To accomplish this it is incumbent upon the new administration to ease the economic burden it has placed on all its business citizens, both large and small.
After working for several years to help New York City retain its major corporate residents, it is clear that while there are a variety of reasons for a company to consider relocation, it is the impact on the bottom line that is major motivating factor.
In recent years, the City has offered significant economic incentives - usually centering on a reduction of the real estate tax burden - to large employers and high profile companies who were considering moving out of New York. These incentives, which lowered their operating costs, represented the most powerful and effective tool the City had to retain jobs and keep the large and prestigious organizations here.
Now it is time for the City's Administration to go beyond these 11th hour actions and establish a more comprehensive approach to the problem. It's time to reduce the causes that compel companies of all sizes, from all industries to leave.
Clearly, New York City must continue to do what it can to keep the large companies, the large employers, from leaving. For these corporations are the City's engines for growth, fueling the expansion of small and medium sized companies. But, it also must address the concerns of its other corporate citizens, small and medium sized companies that generate so much of the vitality that is New York City.
In reality, companies with problems relating to City services, or their tax burden, should be aware that they can be heard, if they know how to approach the City's agencies. At the same time, it is in the interest of the Administration to dramatically transform the business climate in New York City to compete more aggressively with lower cost cities.
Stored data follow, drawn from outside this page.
Crystal & Method & d_min (film–substrate) [angstrom] \\
\hline
hexagonal Pt2Ge (10-11)/cubic Ca3BiN (110) interface, lattice match 2 & ML-r2SCAN+rVV10 & 2.03 \\
cubic SrTiO3 (100)/tetragonal PdS (001) interface & ML-r2SCAN+rVV10 & 2.04 \\
I4/mmm Ba3In2O6(001) on Fd-3m SrPd2(100) & ML-r2SCAN+rVV10 & 2.23 \\
Pnma SrSnO3(010) on Imma Zn2SnO4(010) [spinel (110)] & ML-r2SCAN+rVV10 & 2.01 \\
tetragonal KrF2 (101)/tetragonal AgTaF6 (110) interface & ML-r2SCAN+rVV10 & 2.10 \\
rhombohedral CuAlO2 (01-12)/hexagonal SrAgP (10-10) interface & ML-r2SCAN+rVV10 & 2.25 \\
orthorhombic BiTi8O7 (010)/monoclinic Y2MoO6 (010) interface & ML-r2SCAN+rVV10 & 1.90 \\
orthorhombic CuSe2 (010)/ζ-Fe2N-type W2C (010) interface & ML-r2SCAN+rVV10 & 2.19 \\
tetragonal Ta2B (101)/tetragonal FeGa3 (101) interface & ML-r2SCAN+rVV10 & 2.13 \\
cubic Si (110)/tetragonal Cu2CdSnS4 (001) interface & ML-r2SCAN+rVV10 & 2.21 \\
monoclinic NbAs2 (20-1)/t-HfO2 (101) interface & ML-r2SCAN+rVV10 & 1.99 \\
orthorhombic BiTi8O7 (010)/rhombohedral Bi2Te3 (0001) interface & ML-r2SCAN+rVV10 & 2.99 \\
B2 SmRh (111)/cubic NaCl (110) interface & ML-r2SCAN+rVV10 & 2.64 \\
I4/mcm Nb5Si3(100) on Fd-3m HfMo2(100) & ML-r2SCAN+rVV10 & 2.46 \\
orthorhombic RuP2 (010)/cubic C (100) interface & ML-r2SCAN+rVV10 & 1.82 \\
CsCl-type ErMg (100)/tetragonal ThOTe (001) interface & ML-r2SCAN+rVV10 & 2.97 \\
cubic YSb (100)/orthorhombic ScAlN2 (010) [wurtzite (10-10)] interface & ML-r2SCAN+rVV10 & 2.30 \\
body-centered cubic Mo (110)/tetragonal Ni3P (101) interface, lattice match 2 & ML-r2SCAN+rVV10 & 2.34 \\
hexagonal Si3N4 (10-10)/rhombohedral Al2O3 (01-12) interface & ML-r2SCAN+rVV10 & 1.67 \\
D019 Ti3Al (10-10)/tetragonal MnGa (101) interface & ML-r2SCAN+rVV10 & 2.52 \\
I4/m Zr5Te4(110) on Fm-3m BaF2(111) & ML-r2SCAN+rVV10 & 2.12 \\
cubic Fe (111)/monoclinic Bi2Se3O10 (100) interface & ML-r2SCAN+rVV10 & 1.82 \\
rhombohedral PdCoO2 (01-12)/orthorhombic Al2TiO5 (010) interface & ML-r2SCAN+rVV10 & 1.87 \\
cubic YH2 (111)/tetragonal GeO2 (100) interface & ML-r2SCAN+rVV10 & 2.05 \\
tetragonal SrS2 (112)/trigonal SiTe2 (0001) interface & ML-r2SCAN+rVV10 & 3.16 \\
ferroelectric orthorhombic HfO2 (100)/B1 HoN (100) interface & ML-r2SCAN+rVV10 & 2.17 \\
cubic RbCl (110)/fcc Cu (111) interface, lattice match 2 & ML-r2SCAN+rVV10 & 2.48 \\
cubic BaTe (100)/rhombohedral CdCl2 (0001) interface & ML-r2SCAN+rVV10 & 3.51 \\
monoclinic TaSb2 (20-1)/tetragonal PrSF (001) interface & ML-r2SCAN+rVV10 & 2.87 \\
low-temperature CrI3 (0001)/trigonal Sm2O2S (0001) interface & ML-r2SCAN+rVV10 & 3.49 \\
TaN (11-20) (P-6m2)/hexagonal MoSe2 (0001) interface & ML-r2SCAN+rVV10 & 2.66 \\
P42/nmc HfO2(101) on Fm-3m BaO(100), fit 2 & ML-r2SCAN+rVV10 & 2.06 \\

For the last few years we have been working with companies struggling to maintain operations in the City. We worked closely with these companies to find ways to reduce their problems and enable them to be more competitive without packing their bags and leaving.
For sizeable tenants with large numbers of employees, our primary approach to find ways of lowering operating costs has been through consulting on government financial incentive programs. Government incentives can have an appreciable effect on a company's bottom line.
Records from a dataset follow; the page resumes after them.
Estimates, from a fitted model

For each compound: ML-estimated band gap [eV]; ML-estimated heat conductivity [W/(cm K)]; ML-estimated bulk modulus K [GPa]
Eu2ZnSi2S6O | 2.60 0.014 53
AgPr(PS3)2 | 2.53 0.010 38.7
manganese chromium nickel nitride Mn3CrNi3N7 | 0.69 0.11 157
FeBr3O9 | 2.47 0.025 33.0
cobalt iron chloride Co0.4Fe0.6Cl2 (R-3m) | 3.59 0.023 25.4
Zn2NBr0.83I0.17 | 3.09 0.031 71
CsErSe2S8 | 2.10 0.008 16.4
praseodymium rhodium manganese oxide PrRh0.2Mn0.8O3 | 1.11 0.023 148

By assembling a package of public sector incentives tailored specifically to a company's operational needs, we have assisted businesses, both commercial and industrial, to significantly reduce their occupancy costs.
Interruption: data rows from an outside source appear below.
ML estimates for real and hypothetical materials (not calculations)

Crystal  Symmetry  Method  Electron effective mass m* [m0]
triclinic C16H18Br2Cl2NiO2S4  P-1  ML-r2SCAN+rVV10  9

Estimates, from a fitted model

ML-estimated bulk modulus [GPa]:
As7.68Sb0.32S8.1: 12
In3AsSe3: 31
TmP: 100
Fm-3m ZrC0.799Se0.141: 190
Mn0.15Cd0.85Se: 52
TiSeCl: 26
V4InSe8: 79
Fm-3m AsW: 200
Mn0.79Be0.21Te: 36
Si1.9H2Be4Ge0.1O9: 80
Na2Hg3C8N8O8: 19
Ca0.58Mg0.987Fe0.01Mn0.002C2O6.421: 90
P2_12_12_1 Rb4P2O7: 31
Sb2N: 48
HfCoO4: 200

The overall goal must be to make the City more closely competitive with other major corporate centers and other communities in the region. We know that many companies are willing to pay a premium to be located in New York, the global financial and commercial capital. But, the differential under the current real estate tax structure has grown too great.
To help attract these companies City government must shift from a "retention" strategy to a more aggressive marketing strategy. This means closely re-examining and reducing or eliminating the commercial rent tax, the hotel occupancy tax and other tax disincentives.
An elimination or significant reduction of these taxes will go far to reduce the movement of companies of all sizes out of the City and make the New York a more friendly place in which to do business.
Relocation is a major undertaking for any company. It significantly impacts all areas of the business operation. The objective of any relocation is to improve the quality and cost competitiveness of the business environment.
For a New York based company, that means seriously considering the cost benefits of alternative sites in the City as well as in other areas.
Final decisions should be based on a variety of factors including occupancy cost analysis, labor and demographic studies, costs of living and quality of life assessments.
At a time when rent levels in New York City have declined to the lowest point in over a decade, when attractive space is available, we in the real estate industry, should be in a position to attract corporate tenants into the City. But, this will only happen if the cost of doing business here is reduced.
If that happens, it may for the first time in recent memory make it possible for the real estate organizations in the City to be more proactive than reactive and aggressively go to work to attract major companies from other regions, and encourage a greater number of foreign companies to open offices in New York.